I had such a divine moment there in the water. I pray that you will have a divine moment today, too. To bring back yet another part of childhood in this post, I end resonating with the nature I was a part of today:

Our God is so great, so strong and so mighty.
There’s nothing our God cannot do.  

March142012

glimpses.

I had a great day. Heck, I had a grand day. The one thing that I wanted to do was done today. I kayaked. I sea kayaked. It was seriously so grand. I couldn’t stop talking about it. And I will not if you ask me. But, I focus today on the thought process I had on my way to the activity center to participate in the kayaking adventure. The way this resort is set up completely makes me feel as if I am at summer camp. You have your room, and sometimes you have a travel buddy; you at least have a group that you are traveling with. You can get souvenirs, really dumb ones that you’ll probably later regret, but that seem so perfect at the time. You can get snacks and meals in the various dining halls/restaurants. You can sign up for activities and stay one week or two or the whole summer. You wake up early. And you stay up kinda late, and at the end of everyday you are EXHAUSTED. But kids didn’t make up this resort…adults did. Thus, my epiphany: a resort is a glimpse of summer camp, the recapturing of the most fun times had as a kid. This got me thinking about other things that are glimpses:

A resort is a glimpse of summer camp.

A pool is a glimpse of the ocean.

A text is a glimpse of a letter, or better form of communication.
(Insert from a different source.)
4.328], "face": "(001)", "cells_in_the_ending": 1, "outer_planes_before_relaxing": "Ni₃, B at 0.4 Å, NiB at 1.1 Å, Ni₂ at 1.3 Å", "on_the_relaxed_bare_face": "each element's outermost atom lies at a depth of 0.0 Å for Ni and 0.5 Å for B", "note": "The lattice lengths are the unstrained crystal's, and the bare levels the strained film's.", "bare_work_function_eV": 4.74}, "fit": "2 cells of Ni₃B(001) on 1 of Cu₂CdSiS₄(110), with [010] along [001], in 61.8 Å² and 176 atoms; the film is strained by −3.4% and −4.8% in the plane and +5.1% along its normal", "values": {"electron_barrier_eV": 1.14, "hole_barrier_eV": 1.22, "work_of_separation_J_per_m2": 1.84, "shortest_distance_across_A": 2.12, "interface_dipole_eV": 0.24}, "standard_errors": {}, "definitions": {"electron_barrier_eV": "The substrate's conduction edge less the Fermi level.", "hole_barrier_eV": "The Fermi level less the substrate's valence edge.", "work_of_separation_J_per_m2": "The energy to part the interface into two relaxed slabs, with the film still strained.", "shortest_distance_across_A": "The shortest distance between an atom of the substrate and one of the film.", "interface_dipole_eV": "How far joining raises the film's levels against the substrate's, from where a common vacuum level puts them."}, "search": ["the learned potential PET-MAD, with D3's dispersion, relaxed 48 placings of 3 pairs of endings, and has a work of separation of 1.99 J/m² for this one", "Cu₂CdSiS₄ ends, before relaxing and in one cell of its face, in CdS, CuS at 0.4 Å, CuS at 1.2 Å, SiS at 1.7 Å", "Ni₃B ends, before relaxing and in one cell of its face, in Ni₃, B at 0.4 Å, NiB at 1.1 Å, Ni₂ at 1.3 Å"], "other_endings": ["in the same DFT with Ni₃B ending in NiB, Ni₂ at 0.4 Å, Ni₃ at 1.3 Å, B at 1.6 Å, which ranks 0.26 J/m² behind: electron barrier 1.13 eV, hole barrier 1.23 eV, dipole +0.72 eV and work of separation 1.51 J/m², with a bare work function of 5.20 eV for Ni₃B and B–Cu nearest across (its joined cell's furthest atom, of Ni, moved 1.22 Å; less sure, for a rearranged joined cell)", "in the same DFT with Ni₃B ending in B, NiB at 0.7 Å, Ni₂ at 0.9 Å, Ni₃ at 1.8 Å, which ranks 0.38 J/m² behind: electron barrier 1.02 eV, hole barrier 1.34 eV, dipole +0.71 eV and work of separation 1.55 J/m², with a bare work function of 5.09 eV for Ni₃B and B–S nearest across (its joined cell's furthest atom, of B, moved 1.84 Å; less sure, for a rearranged joined cell and a rearranged bare slab)"], "bonding": "shortest distance across 2.12 Å (B–Cu, the film's atom first); contacts within 1.17 times their covalent radii and 0.7 Å of both atoms' shortest: B–Cu 3.2 per nm² at 2.12–2.13 Å, Ni–S 9.7 per nm² at 2.15–2.33 Å, B–Cd 1.6 per nm² at 2.42 Å, Ni–Cu 16.2 per nm² at 2.43–2.77 Å, Ni–Cd 6.5 per nm² at 2.60–2.88 Å, Ni–Si 1.6 per nm² at 2.66 Å", "structure": {"cell_A": [[6.223, 0.0, 0.0], [0.0, 9.93, 0.0], [0.0, 0.0, 50.4]], "symbols": "Cd S Cu S Cu S Si S S Si S Cu S Cu S Cd Cd S Cu S Cu S Si S S Si S Cu S Cu S Cd Cd S Cu S Cu S Si S S Si S Cu S Cu S Cd Cd S Cu S Cu S Si S S Si S Cu S Cu S Cd Cd S Cu S Cu S Si S S Si S Cu S Cu S Cd Ni Ni Ni B B Ni Ni Ni Ni Ni Ni B B Ni Ni Ni Ni Ni Ni B B Ni Ni Ni Ni Ni Ni B B Ni Ni Ni Ni Ni Ni B B Ni Ni Ni Ni Ni Ni B B Ni Ni Ni Ni Ni Ni B B Ni Ni Ni Ni Ni Ni B B Ni Ni Ni Ni Ni Ni B B Ni Ni Ni Ni Ni Ni B B Ni Ni Ni Ni Ni Ni B B Ni Ni Ni Ni Ni Ni B B Ni Ni Ni", "substrate_atoms": 80, "positions_from_the_learned_potential_A": [[5.97, 6.71, 7.31], [3.62, 6.31, 6.68], [3.0, 8.23, 7.64], [0.9, 8.89, 7.17], [5.93, 3.0, 8.48], [3.85, 3.04, 7.79], [3.15, 4.96, 8.27], [0.99, 4.84, 8.39], [4.17, 9.62, 8.91], [0.08, 9.47, 9.05], [0.94, 1.44, 9.45], [3.24, 1.72, 9.52], [3.93, 5.66, 10.18], [6.22, 5.88, 10.19], [0.59, 8.07, 10.62], [3.14, 8.04, 10.65], [0.01, 2.33, 11.64], [3.71, 2.28, 11.67], [3.11, 4.46, 11.97], [0.84, 4.69, 12.03], [6.22, 8.81, 12.7], [3.95, 8.9, 12.92], [3.15, 0.93, 13.23], [1.02, 0.81, 13.38], [4.13, 5.45, 13.76], [0.04, 5.33, 13.91], [0.84, 7.29, 14.22], [3.11, 7.38, 14.44], [3.95, 1.57, 15.11], [6.22, 1.8, 15.17], [0.59, 3.99, 15.48], [3.13, 3.95, 15.54], [0.02, 8.1, 16.5], [3.71, 8.05, 16.55], [3.11, 0.32, 16.87], [0.84, 0.55, 16.92], [6.22, 4.67, 17.6], [3.95, 4.76, 17.82], [3.15, 6.72, 18.13], [1.02, 6.6, 18.27], [4.13, 1.3, 18.66], [0.04, 1.18, 18.8], [0.84, 3.14, 19.12], [3.11, 3.23, 19.34], [3.95, 7.35, 20.01], [6.22, 7.58, 20.06], [0.59, 9.78, 20.38], [3.13, 9.73, 20.44], [0.02, 3.95, 21.39], [3.71, 3.91, 21.45], [3.11, 6.1, 21.76], [0.84, 6.33, 21.82], [6.22, 0.52, 22.49], [3.95, 0.61, 22.71], [3.15, 2.57, 23.03], [1.02, 2.45, 23.17], [4.13, 7.09, 23.56], [0.04, 6.97, 23.7], [0.84, 8.93, 24.01], [3.11, 9.02, 24.23], [3.95, 3.21, 24.91], [6.22, 3.44, 24.96], [0.59, 5.67, 25.34], [3.11, 5.54, 25.29], [0.15, 9.71, 26.41], [3.78, 9.74, 26.2], [3.16, 1.97, 26.75], [0.89, 2.25, 26.66], [0.12, 6.47, 27.51], [4.03, 6.27, 27.59], [3.34, 8.27, 27.69], [1.3, 8.3, 28.29], [4.17, 3.13, 28.49], [0.06, 2.92, 28.51], [0.86, 4.84, 29.09], [3.73, 5.97, 30.01], [4.66, 9.08, 29.13], [5.9, 7.28, 30.09], [0.8, 1.37, 29.81], [3.42, 1.12, 29.95], [1.55, 1.15, 43.72], [3.95, 1.15, 43.72], [5.86, 2.61, 43.51], [2.75, 4.67, 43.21], [5.86, 0.77, 43.01], [2.75, 2.85, 42.57], [0.84, 4.31, 42.35], [4.66, 4.31, 42.35], [0.84, 1.82, 41.53], [4.66, 1.82, 41.53], [2.75, 0.33, 41.3], [5.86, 3.31, 41.01], [2.75, 2.15, 40.61], [5.86, 5.11, 40.22], [1.56, 3.63, 40.06], [3.94, 3.63, 40.05], [1.56, 1.16, 39.26], [3.94, 1.16, 39.26], [5.86, 2.62, 39.1], [2.75, 4.63, 38.73], [5.86, 0.84, 38.32], [2.75, 2.84, 37.96], [0.83, 4.31, 37.8], [4.67, 4.31, 37.8], [0.83, 1.82, 36.99], [4.67, 1.83, 36.99], [2.75, 0.35, 36.83], [5.86, 3.32, 36.47], [2.75, 2.16, 36.04], [5.86, 5.12, 35.69], [1.55, 3.68, 35.56], [3.96, 3.68, 35.54], [1.55, 1.09, 34.76], [3.96, 1.11, 34.77], [5.86, 2.64, 34.58], [2.73, 4.66, 34.13], [5.89, 0.83, 33.79], [2.74, 2.8, 33.68], [0.83, 4.29, 33.21], [4.63, 4.29, 33.12], [0.85, 1.89, 32.51], [4.65, 1.89, 32.49], [2.76, 0.44, 32.38], [5.85, 3.3, 31.86], [2.8, 2.48, 31.84], [5.97, 5.06, 31.03], [1.44, 3.36, 30.74], [4.06, 3.57, 30.76], [1.55, 6.12, 43.72], [3.95, 6.12, 43.72], [5.86, 7.57, 43.51], [2.75, 9.63, 43.21], [5.86, 5.74, 43.01], [2.75, 7.81, 42.57], [0.84, 9.27, 42.35], [4.66, 9.27, 42.35], [0.84, 6.79, 41.53], [4.66, 6.79, 41.53], [2.75, 5.3, 41.3], [5.86, 8.28, 41.01], [2.75, 7.12, 40.61], [5.86, 0.14, 40.22], [1.56, 8.59, 40.06], [3.94, 8.59, 40.05], [1.56, 6.12, 39.26], [3.94, 6.12, 39.26], [5.86, 7.59, 39.1], [2.75, 9.59, 38.73], [5.86, 5.8, 38.32], [2.75, 7.8, 37.96], [0.83, 9.27, 37.8], [4.67, 9.27, 37.8], [0.83, 6.79, 36.99], [4.67, 6.79, 36.99], [2.75, 5.32, 36.83], [5.86, 8.28, 36.47], [2.75, 7.1, 36.05], [5.87, 0.13, 35.71], [1.56, 8.57, 35.5], [3.94, 8.58, 35.53], [1.56, 6.12, 34.69], [3.94, 6.09, 34.7], [5.85, 7.57, 34.53], [2.77, 9.56, 34.2], [5.85, 5.76, 33.76], [2.8, 7.78, 33.37], [0.87, 9.25, 33.22], [4.71, 9.28, 33.27], [0.85, 6.77, 32.4], [4.66, 6.64, 32.34], [2.68, 5.16, 32.08], [5.87, 8.25, 31.96], [2.69, 7.04, 31.52], [5.87, 0.2, 31.26], [1.56, 8.58, 30.91], [3.95, 8.54, 31.1]], "relaxed_positions_A": [[5.97, 6.71, 7.31], [3.62, 6.31, 6.68], [3.0, 8.23, 7.64], [0.9, 8.89, 7.17], [5.93, 3.0, 8.48], [3.85, 3.04, 7.79], [3.15, 4.96, 8.27], [0.99, 4.84, 8.39], [4.17, 9.62, 8.91], [0.08, 9.47, 9.05], [0.94, 1.44, 9.45], [3.24, 1.72, 9.52], [3.93, 5.66, 10.18], [6.22, 5.88, 10.19], [0.59, 8.07, 10.62], [3.14, 8.04, 10.65], [0.01, 2.33, 11.64], [3.71, 2.28, 11.67], [3.11, 4.46, 11.97], [0.84, 4.69, 12.03], [6.22, 8.81, 12.7], [3.95, 8.9, 12.92], [3.15, 0.93, 13.23], [1.02, 0.81, 13.38], [4.13, 5.45, 13.76], [0.04, 5.33, 13.91], [0.84, 7.29, 14.22], [3.11, 7.38, 14.44], [3.95, 1.57, 15.11], [6.22, 1.8, 15.17], [0.59, 3.99, 15.48], [3.13, 3.95, 15.54], [0.02, 8.1, 16.5], [3.71, 8.05, 16.55], [3.11, 0.32, 16.87], [0.84, 0.55, 16.92], [6.22, 4.67, 17.6], [3.95, 4.76, 17.82], [3.15, 6.72, 18.13], [1.02, 6.6, 18.27], [4.13, 1.3, 18.66], [0.04, 1.18, 18.8], [0.84, 3.14, 19.12], [3.11, 3.23, 19.34], [3.95, 7.35, 20.01], [6.22, 7.58, 20.06], [0.59, 9.78, 20.38], [3.13, 9.73, 20.44], [0.02, 3.95, 21.39], [3.71, 3.91, 21.45], [3.11, 6.1, 21.76], [0.84, 6.33, 21.82], [6.22, 0.52, 22.49], [3.95, 0.61, 22.71], [3.15, 2.57, 23.03], [1.02, 2.45, 23.17], [4.13, 7.09, 23.56], [0.04, 6.97, 23.7], [0.84, 8.93, 24.01], [3.11, 9.02, 24.23], [3.95, 3.21, 24.91], [6.22, 3.44, 24.96], [0.58, 5.65, 25.31], [3.11, 5.55, 25.3], [0.07, 9.72, 26.36], [3.73, 9.74, 26.21], [3.14, 2.0, 26.74], [0.87, 2.22, 26.64], [0.05, 6.37, 27.5], [3.98, 6.24, 27.6], [3.26, 8.24, 27.67], [1.19, 8.24, 28.14], [4.16, 3.08, 28.51], [0.05, 2.86, 28.5], [0.85, 4.77, 29.09], [3.86, 6.05, 30.09], [4.57, 9.04, 29.12], [6.05, 7.4, 30.14], [0.8, 1.28, 29.78], [3.47, 1.11, 30.06], [1.57, 1.17, 43.82], [3.97, 1.17, 43.82], [5.88, 2.62, 43.61], [2.77, 4.68, 43.3], [5.88, 0.79, 43.1], [2.77, 2.87, 42.67], [0.86, 4.33, 42.45], [4.68, 4.33, 42.45], [0.86, 1.84, 41.63], [4.68, 1.84, 41.63], [2.77, 0.35, 41.4], [5.88, 3.33, 41.11], [2.77, 2.17, 40.71], [5.88, 5.12, 40.32], [1.58, 3.64, 40.16], [3.96, 3.64, 40.15], [1.58, 1.18, 39.36], [3.96, 1.18, 39.36], [5.88, 2.64, 39.2], [2.77, 4.65, 38.83], [5.88, 0.85, 38.42], [2.77, 2.85, 38.06], [0.85, 4.32, 37.9], [4.69, 4.33, 37.89], [0.85, 1.84, 37.09], [4.69, 1.84, 37.09], [2.77, 0.37, 36.93], [5.88, 3.34, 36.56], [2.78, 2.2, 36.14], [5.88, 5.15, 35.81], [1.56, 3.7, 35.62], [3.98, 3.7, 35.61], [1.57, 1.15, 34.87], [3.98, 1.13, 34.86], [5.87, 2.69, 34.64], [2.76, 4.7, 34.16], [5.88, 0.87, 33.89], [2.77, 2.83, 33.75], [0.86, 4.32, 33.24], [4.65, 4.31, 33.15], [0.88, 1.93, 32.62], [4.67, 1.91, 32.54], [2.77, 0.48, 32.48], [5.87, 3.32, 31.86], [2.81, 2.54, 31.89], [6.02, 5.1, 31.05], [1.41, 3.3, 30.75], [4.1, 3.58, 30.78], [1.57, 6.14, 43.82], [3.97, 6.14, 43.82], [5.88, 7.59, 43.61], [2.77, 9.65, 43.3], [5.88, 5.76, 43.1], [2.77, 7.83, 42.67], [0.86, 9.29, 42.45], [4.68, 9.29, 42.45], [0.86, 6.8, 41.63], [4.68, 6.8, 41.63], [2.77, 5.31, 41.4], [5.88, 8.3, 41.11], [2.77, 7.14, 40.71], [5.88, 0.16, 40.32], [1.58, 8.61, 40.16], [3.96, 8.61, 40.15], [1.58, 6.14, 39.36], [3.96, 6.14, 39.36], [5.88, 7.61, 39.2], [2.77, 9.61, 38.83], [5.88, 5.82, 38.42], [2.77, 7.82, 38.06], [0.85, 9.29, 37.9], [4.69, 9.29, 37.89], [0.85, 6.81, 37.09], [4.69, 6.81, 37.09], [2.77, 5.34, 36.93], [5.88, 8.3, 36.56], [2.78, 7.12, 36.14], [5.89, 0.15, 35.8], [1.58, 8.59, 35.6], [3.97, 8.6, 35.6], [1.57, 6.13, 34.79], [3.97, 6.1, 34.79], [5.87, 7.59, 34.58], [2.78, 9.58, 34.31], [5.87, 5.74, 33.87], [2.82, 7.79, 33.47], [0.88, 9.31, 33.37], [4.71, 9.32, 33.32], [0.89, 6.76, 32.5], [4.69, 6.67, 32.44], [2.7, 5.15, 32.07], [5.93, 8.27, 32.07], [2.74, 7.04, 31.6], [5.94, 0.22, 31.35], [1.65, 8.63, 31.18], [4.02, 8.54, 31.13]], "largest_force_eV_per_A": 0.029}, "notes_on_the_results": {"warnings": ["The joined cell has rearranged, moving an atom of Cu in Cu₂CdSiS₄ by 1.9 Å, and another search could end elsewhere.", "The crystals have begun to react or mix, and the values include that. These atoms have lost at least half of their shortest bonds to their own crystal, and are bonded to the other: 1 Cu of Cu₂CdSiS₄ (from S to B) and 1 S of Cu₂CdSiS₄ (from Cu to Ni)."]}, "run_times": ["structure search with the learned potential PET-MAD and D3 (176 atoms): 521 s on 16 vCPUs (AMD EPYC).", "r²SCAN+rVV10 potentials and edges of a bulk crystal in our DFT code (16 atoms): 8 s on 16 vCPUs (AMD EPYC).", "HSE06 band edges of a bulk crystal in our DFT code (16 atoms): 22 s on 16 vCPUs (AMD EPYC).", "r²SCAN+rVV10 relaxation of a slab in our DFT code, 7 runs (80 to 176 atoms): 75 to 977 s each on 16 vCPUs (AMD EPYC, Intel Xeon).", "r²SCAN+rVV10 single point of a slab in our DFT code, 3 runs (176 atoms): 418 to 584 s each on 60 vCPUs (Intel Xeon).", "r²SCAN+rVV10 single point of a slab in our DFT code, 4 runs (80 to 96 atoms): 140 to 305 s each on 16 vCPUs (AMD EPYC, Intel Xeon)."]}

A photograph is a glimpse of a sweet memory.

A relationship is a glimpse of marriage.

And finally, in light of my ultimate reason for this “vacation,”…

A marriage is (supposed to be) a glimpse of how Jesus treats the church and vice versa. 

Marriage is, after all, a sacrament. It is a way in which we show our faith to others. It is a form of loving God. It is supposed to be this really great thing. It’s not a ceremony; it’s not a dress; not a bridal party, nor the bummer after a bachelor/bachelorette party; it’s not a living arrangement or a document; it’s not even two people in love. It is a sacrifice, a commitment, a love so unlike anything else, it defies all boundaries and does extraordinary things. At least that is what I think it is supposed to be, and that I think is a glimpse of how the church should respond to the great love of Jesus. He responded to us in our wretched state. He became one, in sickness and in health with humanity. He rose again so that “‘til death due us part” was not completed. He made us so beautiful. And he beams with pride and joy over us when we get it, when we comprehend this great thing and we can replicate it in our relationships.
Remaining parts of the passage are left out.